The company also raised its full-year earnings guidance, anticipating adjusted earnings per diluted share of $3.95 to $4.15 for fiscal 2018.

Macy’s shares have soared in the past year, gaining 106 percent since their November 2017 lows. Last quarter, the retailer topped estimates by 30 percent, boosting its performance on Wall Street. Despite the strong second-quarter results, however, Macy’s shares were down abut 5 percent in premarket trading, putting them again below the $40 mark.

One area the department store is succeeding where some competitors continue to struggle is inventory management. While others like JCPenney have taken hits on markdowns due to excess stock, Macy’s has pared its inventory, resulting in gross margins of 5.7 percent, up from 5 percent last year.

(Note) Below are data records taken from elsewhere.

Simulation summary

HfZrAgH3 in P4/nmm, (001) surface
functional: RPBE
H adsorption energy (RPBE): 0.02 eV
N adsorption energy (RPBE): -0.47 eV
ΔE_H* − ΔE_N* (RPBE): 0.49 eV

Computed values

r2SCAN+rVV10 run on ordered Ti0.25Zr0.75Se1.5Te0.5 in #156, under 4.5 GPa finished: a = 3.698 angstrom, c-axis lattice parameter = 23.91 angstrom, density = 6.162 g/cm3, average distance from each atom to its closest neighbor = 2.662 angstrom, ⟨d⟩ from the Ti site to its 6 NNs = 2.652 angstrom
r2SCAN run on Ru2TaVO8 in Imm2, +2.4% biaxial strain in the (010) plane finished: a = 6.766 angstrom, unit cell dimension b = 6.571 angstrom, c-axis lattice parameter = 5.885 angstrom, density = 7.134 g/cm3, average distance from each atom to its closest neighbor = 1.933 angstrom, minimum first-shell distance around V = 1.837 angstrom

Calculated properties

Formula & Space group & Functional & Mean electron mass [electron masses] \\
\hline
rhombohedral In4Te2SeS & R3m, rhombohedral & r²SCAN+D3(BJ) & 0.11 \\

“The combination of healthy stores, robust e-commerce and a great mobile experience is Macy’s recipe for success. We are focused on improving our customer journey every step of the way because we know that our customers expect a great experience whenever and wherever they engage with our brands,” said Jeff Gennette, chairman and CEO. “We also continue to be disciplined with inventory management, which allows us to give our customers more fashion and freshness, while increasing sales and improving gross margin.”

Comparable sales on an owned basis were flat for the quarter, compared with 2017, while on an owned-plus-licensed basis, comparable sales increased 0.5 percent. Net sales declined slightly to $5.572 billion in the second quarter, from $5.636 billion in the second quarter of 2017, a decrease of 1.1 percent.